Activity: From the Cylc page below, list every quality named as being ensured when a workflow engine is used to run large parametric or sensitivity studies.

Provided text:
____

Cylc
What is Cylc¶
Cylc is a general purpose workflow engine that can also orchestrate cycling systems very efficiently. It is used in production weather, climate, and environmental forecasting on HPC, but is not specialised to those domains.
Using a workflow engine may enable you to run large parametric or sensitivity studies while ensuring scalability, reproducibility and flexibility. If you have embarrassingly parallel jobs then Cylc might be a good solution for you. The workflow engine will allow for the concurrent execution of parallel jobs, depending on the task graph and available resources on the platform. One advantage of this approach over running a monolithic, parallel executable is that each task will require less resources that the complete problem, it is thus easier for each task to slip into the queue and start running.

____

Data under study:
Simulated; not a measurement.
{"formula": "AcAsO3", "space_group": "P2_1/m", "property": "refractive index and optical absorption", "method": {"name": "r²SCAN by independent particles, moved to HSE06's gap, without excitons, local fields, phonons or spin–orbit coupling", "program": "dft", "known_error": "In our tests on 54 crystals with direct gaps over 1.2 eV, it missed the refractive index measured below the gap by 3% on average, while Abbe numbers were about a quarter too high, and absorption near the edge was often only half the measured."}, "notes": ["Coordinates of k are in the reciprocal axes of the conventional cell.", "The remaining notes are on the crystal's structure and ground state.", "The gap in r²SCAN is typically 20 to 30% too narrow, by our tests."], "structure": {"cell": {"a": 4.56, "b": 5.417, "c": 6.462, "beta": 106.22}, "sites": [["Ac", "2e", 0.1617, 0.25, 0.2929], ["As", "2e", 0.425, 0.25, 0.8484], ["O", "2e", 0.8212, 0.25, 0.8759], ["O", "4f", 0.3111, 0.0061, 0.6608]], "relaxed_in": "r²SCAN", "starting_structure": "a guess, made by putting other elements into another crystal's structure, and relaxing or resizing it with learned potentials"}, "values": {"refractive_index_at_long_wavelengths": 2.02, "electronic_permittivity": 4.09, "refractive_index_at_589_nm": 2.07, "refractive_index_at_589_nm_by_polarisation": {"at 10° from c": 2.03, "along b": 2.08, "at 26° from a": 2.09}, "birefringence_at_long_wavelengths": 0.056, "birefringence_at_589_nm": 0.062, "abbe_number": 33, "onset_of_direct_absorption_at_1_per_μm_eV": 4.36, "onset_above_band_gap_eV": 0.12, "onset_of_direct_absorption_at_10_per_μm_eV": 5.04, "direct_absorption_at_589_nm_per_μm": 0, "efficiency_of_an_ideal_solar_cell_0.5_μm_thick_by_direct_absorption_percent": 0.0}, "ground_state": {"method": "r²SCAN", "program": "dft", "energy_above_hull_meV_per_atom": 0, "magnetic_order": "none"}, "notes_on_the_results": {"notes": ["Every transition is moved up by 0.75 eV, which makes the least direct gap 4.24 eV, as in HSE06. That is also its band gap.", "The transition across r²SCAN's least direct gap, at a point near k = (0.5, 0.21, −0.5), is weak: its Kane energy 2|p|²/m is 0.29 eV, as a mean over polarisations. The first transition at that point whose mean Kane energy is 1 eV or more lies 1.51 eV higher.", "Some polarisation reaches 1 per μm at 4.25 eV, and at 5.21 eV all of them do, a spread of 0.96 eV. The first polarisation lies at 5° from a and the last at 9° from c, 69° apart.", "Up to 11 eV, the mean ε₂, smoothed by 0.1 eV, has a peak of 5.6 at 10.2 eV.", "The onsets share the error of HSE06's gap. In our tests on crystals other than halides to which it gave 4 to 6 eV, HSE06 missed 14 measured band gaps by 0.4 eV on average, nearly always too narrow, and 28 edges of absorption by as much, either way."]}, "run_times": {"this_property": ["HSE06 single point with band energies (10 atoms, 36 k-points, bands at 6 k-points): 21 s on 16 vCPUs (Intel Xeon).", "r²SCAN single point with independent-particle optics, 2 runs (10 atoms, 120 k-points): 40 s (1 k-point for the optics, 41 empty bands) and 9.3 min (57 empty bands, k·p interpolation between the k-points) on 4 vCPUs (Intel Xeon).", "Together these used 45 vCPU-minutes."]}}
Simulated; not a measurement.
{"formula": "Al2SbAs", "space_group": "P-4m2", "property": "effective masses", "method": {"name": "r²SCAN+rVV10 without spin–orbit coupling or phonons, as the bare bands' conductivity masses, averaged over each edge's carriers at 300 K", "program": "The DFT code and BoltzTraP2 26.3.1", "known_error": "In our tests against HSE06 with spin–orbit coupling, r²SCAN's mean masses were 8% off for the electrons of 12 semiconductors and 13% off for the holes of nine, which were mostly too light."}, "notes": ["A carrier's mass is the harmonic mean over directions.", "The distance to the next band is the least at one k-point, among the states within 0.1 eV of the edge.", "Spin–orbit coupling on its heavy atoms can change the masses markedly.", "Spin–orbit coupling splits a degenerate valence top, and can make the holes' density-of-states mass lighter.", "The remaining notes are on the crystal's structure and ground state.", "Without spin–orbit coupling, a narrow gap in r²SCAN+rVV10 of a compound of Sb, Te, Hg or Tl can be too wide as well as too narrow.", "With spin–orbit coupling a gap in r²SCAN+rVV10 is usually too narrow, so it needn't be nearer the real one than the gap without."], "structure": {"cell": {"a": 4.178, "c": 5.918}, "sites": [["Al", "2g", 0, 0.5, 0.2691], ["Sb", "1a", 0, 0, 0], ["As", "1c", 0.5, 0.5, 0.5]], "relaxed_in": "r²SCAN+rVV10", "starting_structure": "a calculated one from the Open Quantum Materials Database"}, "values": {"electron_mass_mₑ": 0.22, "electron_masses_by_direction_mₑ": {"in the ab plane": 0.21, "along c": 0.26}, "electron_density_of_states_mass_mₑ": 0.21, "effective_density_of_conduction_states_at_300_K_per_cm3": 2.4e+18, "conduction_bottom_at": "Γ", "distance_to_the_next_conduction_band_eV": 0.87, "hole_mass_mₑ": 0.37, "hole_masses_by_direction_mₑ": {"in the ab plane": 0.32, "along c": 0.5}, "hole_density_of_states_mass_mₑ": 1.1, "effective_density_of_valence_states_at_300_K_per_cm3": 2.8e+19, "valence_top_at": "Γ", "distance_to_the_next_valence_band_eV": 0.0}, "ground_state": {"method": "r²SCAN+rVV10", "program": "dft", "energy_above_hull_meV_per_atom": 37, "magnetic_order": "none"}, "notes_on_the_results": {"notes": ["Two bands meet at the valence top."]}, "run_times": {"this_property": ["r²SCAN+rVV10 single point with band energies, 6 runs (4 atoms, 96 k-points): from 8 s (bands at 60 k-points) to 18 s (bands at 320 k-points) on 4 vCPUs (Intel Xeon), summing to 93 s.", "BoltzTraP2, band interpolation and Boltzmann transport (4 atoms, 4 bands, 719 irreducible k-points): 38 s on 4 vCPUs (AMD EPYC).", "Together these used 8.7 vCPU-minutes."]}}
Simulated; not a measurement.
{"formula": "BaCa3Rh", "space_group": "Imm2", "property": "Bader charges", "method": {"name": "r²SCAN, with Bader's analysis of the density", "program": "our DFT code", "known_error": "In our tests on over 100 crystals, our DFT code's and VASP's mean charges of an element differed by 0.01 e in the median, and by about 0.3 e at most, in perchlorates, where our DFT code's match a calculation with all the electrons."}, "notes": ["Sites are numbered by element in the order of the structure's list, and are given only where an element's atoms differ by 0.05 e or more.", "A Bader charge is not an oxidation state: in a salt it's usually smaller, and in an alloy it also counts how the atoms share the space.", "Our own script averages the atoms' charges, and gives any maximum of the density on a bond between two like atoms of a non-metal or metalloid to those atoms.", "Electrons between the atoms, as in an electride, count as an atom's unless the density has a maximum there."], "structure": {"cell": {"a": 9.11, "b": 9.44, "c": 8.701}, "sites": [["Ba", "4d", 0, 0.2008, 0], ["Ca", "4c", 0.2014, 0, 0.3646], ["Ca", "4c", 0.2971, 0, 0.74], ["Ca", "4d", 0, 0.2988, 0.5971], ["Rh", "2a", 0, 0, 0.6415], ["Rh", "2b", 0, 0.5, 0.9422]], "relaxed_in": "r²SCAN", "starting_structure": "a calculated one from the Alexandria database"}, "values": {"mean_charges_e": {"Ba": 0.77, "Ca": 0.76, "Rh": -3.05}, "charges_of_unlike_sites_e": {"Ca1": 0.83, "Ca2": 0.53, "Ca3": 0.92, "Rh1": -3.28, "Rh2": -2.83}, "mean_basin_volumes_Å3": {"Ba": 37.8, "Ca": 30.2, "Rh": 58.7}}, "ground_state": {"method": "r²SCAN", "program": "our DFT code", "energy_above_hull_meV_per_atom": 28, "magnetic_order": "none"}, "run_times": {"this_property": ["Our DFT code, r²SCAN single point with Bader charges (10 atoms, 256 k-points): 94 s on 4 vCPUs (Intel Xeon)."]}}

____

Worked solution:
- scalability
- reproducibility
- flexibility